September - October 2013

Karen Russo at the Barbican Art Centre

Karen Russo: The Mole Man

The Mole Man, 2008, by London-based Israeli artist Karen Russo is a fascinating photographic record stemming from her research into the psycho-geography of underground environments in London. It comprises a series of photographs and text in response to her investigation into the compulsion of 77 year-old William Lyttle, a Hackney resident fined £100,000 for digging functionless tunnels under his house for over 40 years, and who, until his death, defended his right to dig.

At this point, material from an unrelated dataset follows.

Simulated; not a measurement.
{"formula": "Zn2SnO4", "space_group": "P4_122", "property": "point defect", "of": {"defect": "Zn on Sn's site"}, "method": {"name": "HSE06 supercell at one k-point, with the atoms relaxed from where r²SCAN left them after a search in PBEsol, and corrected for its size, with r²SCAN's changes of energy in a larger supercell of 280 atoms", "program": "VASP 6.6.1, with our DFT code for the band gap and the permittivities, and pydefect 0.10.1 for the correction", "known_error": "This sort of defect wasn't checked systematically, but donors' levels deeper than 0.1 eV were 0.3 eV from measured ones on average, and anion vacancies' 0.5 eV; those tests had no larger supercell and no relaxation in the hybrid."}, "notes": ["Only the nearest neighbours are listed, so longer bonds may be left out.", "The remaining notes are on the crystal's structure and ground state.", "The gap of an oxide of Zn, Cd, In or tetravalent Sn in r²SCAN is often half the real one."], "caution": "Some of these results are doubtful; see the notes after them.", "values": {"host_band_gap_eV": 3.32, "stable_charges": null, "transition_levels": [{"charges": "+1/-1", "above_valence_band_eV": null, "below_conduction_band_eV": null}, {"charges": "-1/-2", "above_valence_band_eV": 1.49, "below_conduction_band_eV": 1.83}], "capture_of_a_carrier": {"charge_before": -1, "captures": "electron", "zero_phonon_line_eV": 1.83, "relaxation_energy_eV": 0.71, "mean_phonon_energy_meV": 55, "huang_rhys_factor": 13.0, "classical_barrier_to_nonradiative_capture_eV": 0.44, "emission_peak_if_radiative_eV": 1.12, "emission_width_at_300_K_eV": 0.53}}, "structure": {"cell": {"a": 6.133, "c": 8.615}, "sites": [["Zn", "4a", 0, 0.2249, 0], ["Zn", "4c", 0.2538, 0.2538, 0.375], ["Sn", "4b", 0.5, 0.234, 0], ["O", "8d", 0.0102, 0.2554, 0.7561], ["O", "8d", 0.2574, 0.4776, 0.9901]], "relaxed_in": "r²SCAN", "starting_structure": "a calculated one from the Alexandria database"}, "ground_state": {"method": "r²SCAN", "program": "our DFT code", "energy_above_hull_meV_per_atom": 8, "magnetic_order": "none"}, "notes_on_the_results": {"notes": ["Charges from +2 to −2 were calculated, in a supercell of 112 atoms whose images lie 12.2 Å apart. There, at one mean-value k-point, away from Γ, VASP relaxed 35 defect structures with PBEsol, and then, with r²SCAN, the best at each charge that the defect held. A relaxation stops, often at its first step in the second functional, once it is predicted to gain under 4 meV more in the first or 8 meV in the second, and that gain is counted. One that runs out of steps may have up to 50 meV left. The size correction (after Kumagai and Oba) uses a static permittivity of 11.0.", "VASP then relaxed the perfect cell and six of the defect's structures in HSE06, on the same lattice. The perfect cell's atoms moved by up to 0.02 Å, which gained 0.13 eV, and the defect's structures were given the same moves beforehand. The valence-band top is the perfect cell's highest level, moved by r²SCAN's step from its k-point to the true top. The gap of 3.32 eV is HSE06's by our DFT code on r²SCAN's structure, plus the 0.06 eV by which relaxing widened it at the cell's k-point. These values leave out spin–orbit coupling, which hardly changes the ground state's gap.", "The study in r²SCAN has these doubts. At a charge of +1, but for the move of the valence-band top to HSE06's, holes are bound hardly more deeply than in the perfect crystal, if at all, and may lie on the host. So that charge isn't counted. Whether a charge more positive than 0 is stable isn't known, since that turns on an energy that this method can't give. The hybrid started only from its structures, so a level beside a charge of +1 isn't settled here either.", "At a charge of 0 it was run only without spin, between two states that have spin. So a lower state there may have been missed, and the level that skips it isn't settled.", "With r²SCAN, VASP also relaxed the states that are stable or nearly so in a larger supercell, of 280 atoms whose images lie 16.2 Å apart, and corrected them likewise. That changed their energies by −0.05 eV at +2, −0.02 eV at +1, +0.04 eV at 0, +0.02 eV at −1 and −0.04 eV at −2. HSE06 wasn't run in that cell, and its energies at those charges are given the same changes.", "As the Fermi level rises through the gap, the defect's charge seems to go from +1 to −1, then −2. (+1/−1) isn't settled, and came out 1.29 eV above the valence-band top and 2.02 eV below the conduction-band bottom. It takes more than one electron at once (negative U), and there the charge 0 lies 1.08 eV higher. (−1/−2) lies 1.49 eV above the valence-band top and 1.83 eV below the conduction-band bottom.", "Counting from the valence-band top, the study from r²SCAN's energies, in HSE06's gap of 3.26 eV on r²SCAN's structure, has (+1/0) at 0.81 eV; (0/−1) at 1.12 eV; (−1/−2) at 1.95 eV. Not all of that study's levels are settled.", "At a charge of −2, it has 6 O at 2.04 to 2.22 Å, where Sn had 6 O at 2.02 to 2.10 Å. At a charge of −1, with one unpaired electron and 70% of the atoms' spin on two O, it has 6 O at 2.04 to 2.13 Å, where Sn had 6 O at 2.02 to 2.10 Å. At a charge of +1, with one unpaired electron and 92% of the atoms' spin on two O, it has 6 O at 1.97 to 2.28 Å, where Sn had 6 O at 2.02 to 2.10 Å, and lies 0.4 Å off the site, and 2 O atoms have moved 0.9 Å off their sites.", "At a charge of +2 it can rearrange, but the best such structure that was found misses being stable by 0.07 eV where it comes nearest: it has 4 O at 1.86 to 2.01 Å, where Sn had 6 O at 2.02 to 2.10 Å (of which 2 O are now 2.64 to 2.73 Å away), and lies 0.9 Å off the site, and one O atom has moved 1.7 Å off its site.", "The defect's own relaxation in HSE06 gained 1.58 eV at +2, 0.59 eV at +1, 0.05 eV at 0, 0.05 eV at −1 and 0.02 eV at −2.", "At a charge of −1 the defect can capture an electron from the conduction-band bottom, which frees 1.83 eV. The atoms then move, by 1.7 amu^½ Å in mass-weighted distance, and give 0.71 eV to phonons, so the emission peaks at 1.12 eV. Of that relaxation, 0.27 eV is the correction for the cell's size, mostly for the ions' polarisation beyond it. The motion and its forces are only those within the cell. By the forces that set off that motion, the phonons' mean energy is 55 meV, and so the Huang–Rhys factor is 13. That makes the band 0.47 eV wide at half its height in the cold, and 0.53 eV at 300 K. The two states' parabolas cross 0.44 eV up, which is the classical barrier to capture without light. Any error in HSE06's gap passes into these energies. Stiff modes rule the phonons' mean energy, so the Huang–Rhys factor is a lower bound. In our one test, HSE06 put the emission of C in GaN 0.6 eV too low.", "HSE06 often makes so wide a gap too narrow, by a few tenths of an eV or, in the widest, by over 2 eV, so levels may lie further from one edge or both than is given, and one just inside the true gap may be missed."]}, "run_times": {"this_property": ["Our DFT code, HSE06 single point with band energies (28 atoms, 32 k-points, bands at 2 k-points): 2.3 min on 16 vCPUs (AMD EPYC).", "Our DFT code, r²SCAN single point with band energies (28 atoms, 64 k-points, bands at 4 k-points): 20 s on 4 vCPUs (AMD EPYC).", "Our DFT code, r²SCAN DFPT Γ-point phonons, permittivity and Born charges with their ground state (28 atoms, 54 k-points, further k-points of its own for the field's response): 2.7 min on 16 vCPUs (AMD EPYC).", "pydefect, finite-size charge corrections, 45 runs: 2 to 5 s each on 4 vCPUs, summing to 2.0 min.", "Its runs, timed or not, include those on the perfect crystal, and the semilocal search for the defect's structures."]}}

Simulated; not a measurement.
{"formula": "V3Ni", "space_group": "Pm-3n", "property": "electron–phonon coupling and superconductivity", "method": {"name": "An attempt at harmonic phonons and their coupling to the electrons by linear response in r²SCAN, without spin–orbit coupling, and then at the isotropic Eliashberg equations, with an assumed μ* of 0.13, the conventional value (arXiv:cond-mat/9604124), which we take at the phonons' root mean square energy", "program": "dft", "known_error": "In our tests on 39 superconductors it gave 0.3 to 5.5 times the measured transition temperature, and typically 1.3 times, on 20 its λ was typically 1.5 times the value inferred from experiment, and a few metals that hardly superconduct, or don't, got transitions of up to 12 K."}, "notes": ["Spin fluctuations are left out, and if they are strong here they would lower the transition, or remove it.", "In our test, V and two compounds of Ni got three to five times their measured transitions, and other crystals that are rich in V, Cr or Ni may too."], "caution": "Some of these results are doubtful; see the notes after them.", "structure": {"cell": {"a": 4.641}, "sites": [["V", "6c", 0.25, 0, 0.5], ["Ni", "2a", 0, 0, 0]], "relaxed_in": "r²SCAN", "starting_structure": "a calculated one from the Materials Project"}, "values": {"electron_phonon_coupling_lambda": null, "superconducting_temperature_K": null}, "ground_state": {"method": "r²SCAN", "program": "dft", "energy_above_hull_meV_per_atom": 0, "magnetic_order": "antiferromagnetic"}, "notes_on_the_results": {"notes": ["No value is given. The ground state has moments, which a run in PBEsol didn't keep, and this calculation is of the crystal without them.", "The run's numbers follow all the same. They may be far off.", "The DFT code relaxed the crystal again in r²SCAN, where its volume is 0.4% smaller. Linear response gave its harmonic phonons and their coupling to the electrons, on a mesh that stands for a supercell 14 Å wide. The electrons' smearing of 0.4 eV, with which the phonons were calculated, can hide a weak charge-density wave. For the sums over the Fermi surface, the phonons and their coupling were interpolated onto a much denser mesh.", "Coupling: λ = 0.82, with 1.09 states per eV per atom at r²SCAN's Fermi level. The phonons that couple have a logarithmic mean of 25.2 meV and a root mean square of 26.6 meV, so λ⟨ω²⟩ = 581 meV². That product goes inversely as the mass of the atoms that move, so it weighs light atoms most, and compares the strength of scattering only between crystals of like masses. The highest phonon is 42.5 meV.", "Phonons under 24.8 meV give half of λ. By wavevector, the 39% of the zone that couples most strongly gives half. The three lowest of the 24 branches give 9%. By the atoms that move, V gives 0.63 and Ni gives 0.19.", "Transition: the isotropic Eliashberg equations give 11.5 K with an assumed repulsion of μ* = 0.13 at the phonons' root mean square energy, 14.5 K with 0.10 and 8.8 K with 0.16. McMillan's formula gives 11.8 K, and Allen and Dynes's 12.2 K.", "The anisotropic equations, which let the gap vary over the Fermi surface as it can in a clean crystal, and follow the density of states away from the Fermi level, give 11.3 K. At a quarter of that temperature, the middle 90% of the states at the Fermi level have gaps of 1.26 to 2.00 meV, a spread of 42% of their mean.", "The coupling makes the electrons 1 + λ = 1.82 times as heavy, and with that their heat capacity over the temperature is γ = 18.70 mJ/(mol K²) per formula unit. The bands alone give a plasma energy of E = 2.9 eV and a Fermi speed of v = 0.19 × 10⁶ m/s, in the mean over directions. Without defects, the London penetration depth is then ħc√(1 + λ)/E = 93 nm. Mitrović's fit gives a superconducting gap of Δ = 1.83 meV for the isotropic transition, and so a coherence length of ħv/(πΔ(1 + λ)) = 12 nm.", "With an eighth of the points on the mesh for the Fermi surface, λ comes out within 1%, and the transition within 0.1 K. The density of states on the mesh for the Fermi surface is 6% above the converged one, so λ is probably about as much too high. The figure that is given for the states at the Fermi level is the converged one, and not the mesh's. The phonons' own mesh wasn't refined. The phonons were calculated directly at none of the wavevectors that would double the primitive cell, so an instability there could be missed.", "The remaining notes are on the crystal's structure and ground state.", "DFT often gives a metal weak moments that the real one lacks, so this one's may not be real."]}, "run_times": {"this_property": ["r²SCAN single point, 2 runs (8 atoms): 4 s (5×5×5 k-mesh) and 6 s (864 k-points) on 4 vCPUs (AMD EPYC).", "r²SCAN relaxation (8 atoms, 500 k-points, 6 steps): 9 s on 4 vCPUs (AMD EPYC).", "r²SCAN DFPT electron–phonon coupling with its ground state, Boltzmann resistivity and Eliashberg equations (8 atoms, 6×6×6 k-mesh, 3×3×3 q-mesh, 18×18×18 fine k- and q-mesh): 8.0 min on 16 vCPUs (AMD EPYC).", "Together these used 2.2 vCPU-hours."]}}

Going Underground with Karen Russo - Tue 1 Oct 6.15pm, Cinema 3
+ ScreenTalk with Karen Russo and independent curator Tom Morton

An evening of film with Karen Russo complementing her installation The Mole Man in the cinema foyer. For Economy of Excess (2005), Russo used a small robot camera, conventionally used to locate blockages, to explore the subterranean parallel universe of an Essex sewer system. Her 2009 film Target: 090313 977 explores the application of Remote Viewing – the psychic ability to see and describe remote geographical locations, or ‘targets’ – developed by the CIA during the Cold War for intelligence-gathering purposes. Her latest film, Externsteine (2012), explores the relationship of various cults – from neo-Pagans, New Agers and neo-Nazis – to the mysterious Externsteine rock formations in northern Germany.